The narrator reveals his thoughts about what people really want, which is to be loved, and evil becomes the result of trying shortcuts to love. Every story, he says, is about the struggle between good and evil inside each person. Evil keeps coming up, and we keep having to tamp it down with the good that is always in us. The best lives, according to the narrator, are those whose deaths bring "no pleasure to the world."

Part 4, Chapter 35

Adam buys and moves with his family into Dessie's house in Salinas, where the boys enter seventh grade at the school Abra attends. Aron soon discovers his delicate good looks make him a target for bullies, but the boys in the school realize just as quickly that Aron is not to be messed with, as he is a strong and fierce fighter. Cal is feared but respected, popular but with no real friends. Lee decides to leave to open his bookstore in San Frqncisco, but this idea lasts only briefly because Lee discovers that without Adam and the boys he is lonelier than he has ever been in his life.

Part 4, Chapter 36

Aron follows Abra home, and they end up under a willow tree together where she plays mother to him and begins to ask questions about his not having a mother. He accuses her of being like Cal and decides he doesn't want to be there with her because she wants him to tell her secrets. She tells him her secret: she heard her parents say his mother is alive. They call each other husband and wife as they leave. When Aron goes home, he is oddly gentle with his father, though he knows he has been lied to about his mother.


Steinbeck starts the section with one of the major themes of the novel: the fight between good and evil can occur between groups of people, but individuals wage the same internal battles. The death of Samuel Hamilton has brought sadness and despair to so many people; his life is a strong example of the kind of life Steinbeck says is worth living. Lee's sense he can't leave Adam and the boys because he is too lonely without them shows Adam is one of those people who will bring despair when he leaves the world.

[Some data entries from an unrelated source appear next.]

Simulation summary

crystal, space group, system, theory, remark, result, measured
CsCa₂TaO₅, Immm, on the lattice of RbCa2TaO5, r²SCAN, without LO-TO splitting, highest zone-center phonon frequency 737 cm-1, -
Ti2MoPd, Fm-3m, -, PET-OMAD-S (machine-learned potential), -, shear modulus (Hill average) 71.35 GPa; Young's modulus (Hill average) 188.2 GPa; elastic constant C11 274.9 GPa; elastic constant C12 122.2 GPa; elastic constant C44 68.19 GPa; Poisson's ratio (Hill average) 0.319, -
ordered In₀.₅Al₀.₅Sb, R3m, -1.5% biaxial strain in the (0001) plane, PET-OMAD-S (machine-learned potential), -, "energy relative to the unstrained cell 4.426 meV/atom; mean in-plane stress, positive in tension -1.475 GPa", -
AuZn₂Ga, P4/mmm, -, GGA-PBEsol, without LO-TO splitting, highest zone-center phonon frequency 218 cm-1, -
Zr₅C₂N₃, P-6m2, -, GGA-PBEsol, -, formation energy -1.01 eV/atom, -
Cs2ZnSi, Cmcm, -, HISS, -, elastic Debye temperature 102.8 K, -
PbCl₂ (lead dichloride), P2₁/m, +1.5% biaxial strain in the (100) plane, rMGGAC, -, calculated smallest direct gap 4.446 eV, "unstrained PbCl2 (orthorhombic, Pnma): band gap = 4.86 eV (5 K, from n=1 and n=2 excitons, assumed hydrogenic, exciton series)"
Sr3WO6, C2/m, -, AM05, -, mean electron effective mass 0.92 m_e, -
ordered NaBa₀.₅Sr₀.₅P, P-4m2, -, HISS, -, calculated smallest direct gap 2.349 eV; hole mass (harmonic mean over directions) 1.149 m_e; shear modulus (Hill average) 15.89 GPa; Young's modulus (Hill average) 41.14 GPa; elastic constant C11 54.75 GPa; elastic constant C12 28.39 GPa, -
RbAgF₆, R-3m, at 1.5 GPa, r²SCAN, without LO-TO splitting, highest zone-center phonon frequency 638 cm-1, -
ordered Pb₂CdSe₀.₅S₁.₅Te, Cm, -, GGA-PBEsol, -, transverse speed of sound in a polycrystal 1.661 km/s; elastic Debye temperature 186.3 K, -
Bi₂O₂Te (bismuth oxytelluride), I4/mmm, +0.8% biaxial strain in the (110) plane, HSE06, without LO-TO splitting, highest zone-center phonon frequency 403 cm-1, -
Cs2H2FCl3, Fmm2, -1.2% uniaxial strain along [100], HSE06, -, calculated smallest direct gap 6.187 eV, -
TbY₂Si₆, R-3m, -, WC, "not the ground state; doubtful: the run may have ended in a false, metastable or unconverged electronic or spin state", net magnetic moment 0.00 μB/atom, -
Ti4C2AsP, P-6m2, -, PET-OMAD-S (machine-learned potential), -, formation energy -1.08 eV/atom, -
YNiHgGe₂, I-4m2, +2.25% biaxial strain in the (001) plane, HISS, -, calculated band gap 0.00 eV, -
AgSb3, R-3m, -, OFR2, -, density of states within about 0.2 eV of the Fermi level 0.503 states/eV per atom; mean Fermi velocity 9.927 10⁵ m/s, -
BaSiF6, Fm-3m, -, LDA, -, bulk modulus 56 GPa, -
SrAgI3Br3, P1, -, GGA-PBEsol, -, volume 39.9 Å³/atom, -
Cs₂SiCl₅Br, I4mm, -, GGA-PBEsol, -, lowest optical phonon at the zone centre (negative if imaginary) 47.26 cm⁻¹; mean electronic relative permittivity 2.942; long-wavelength refractive index (mean over directions) 1.715; birefringence (extraordinary less ordinary index) 0.014, -
Cu2SnO2, C2/c, -, r²SCAN, doubtful, mean lattice thermal conductivity at 300 K 2.581 W/(m K); mean lattice thermal conductivity at 300 K with a single isotope of each element 2.600 W/(m K), -
CsRbTeF6, P3, -, SevenNet-l3i5 (machine-learned potential), -, volume 20.1 Å³/atom, -
ScSb₂Se₂S₂Br, C2/m, -1% uniaxial strain along [010], rVV10, -, "energy relative to the unstrained cell 0.611 meV/atom; uniaxial stress, positive in tension -0.761 GPa", -
Cu₂SnS₃ (dicopper tin trisulfide), Imm2, -, PET-OMat-S (machine-learned potential), -, volume 20.4 Å³/atom, "Cu2SnS3 (Cc): volume = 20.06 Å³/atom (293 K, diffraction)"
Bi₂Si₂O₇, C2/m, at 6 GPa, optB88-vdW, -, volume 13.1 Å³/atom, -
Li₂LaInTe₄, P2/m, -, mTASK, -, mean electron effective mass 0.57 m_e, -
CdHgSb4S8, C2/m, -, rVV10, -, volume 25.4 Å³/atom, -
Mg₂ZnO₃, Immm, -, SevenNet-0 (machine-learned potential), -, volume 9.8 Å³/atom, -
AgGaTe2, I-42d, +1.5% biaxial strain in the (110) plane, GGA-PBEsol, -, volume 30.3 Å³/atom, unstrained AgGaTe2 (I-42d): volume = 29.51 Å³/atom (diffraction)
CoPdAg₂In, P3m1, -, PBEsol+SOC, -, net magnetic moment 0.38 μB/atom, -
Ga₂AlP₂Sb, I-4m2, -, GGA-PBEsol, -, transverse speed of sound in a polycrystal 3.107 km/s; elastic Debye temperature 362.8 K, -
ordered Hf₀.₇₅Ti₀.₂₅RhAs, P-43m, -, SOGGA11, doubtful, mean electronic relative permittivity 17.64; long-wavelength refractive index (mean over directions) 4.200, -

Aron and Abra pick up where they left off, but Abra pushes the mother line of questioning too far, which, Aron notes, is much like the treatment Cal inflicts to upset him. Indeed Abra has a mean streak in her, and sometimes her better nature doesn't win. However, she thinks her secret is something Aron will want to hear. In fact, the knowledge that his mother is alive causes problems for Aron and his relationship with his father and Lee because, if true, it means they lied and he can't trust them. However, if Aron believes their lie, he has a problem with Abra. His decision to go with Abra's version of the truth reflects his trust in her as his future wife. It is also the beginning of his perception of Abra as angelic and perfect, neatly pushing away the notion she can be as mean as Cal.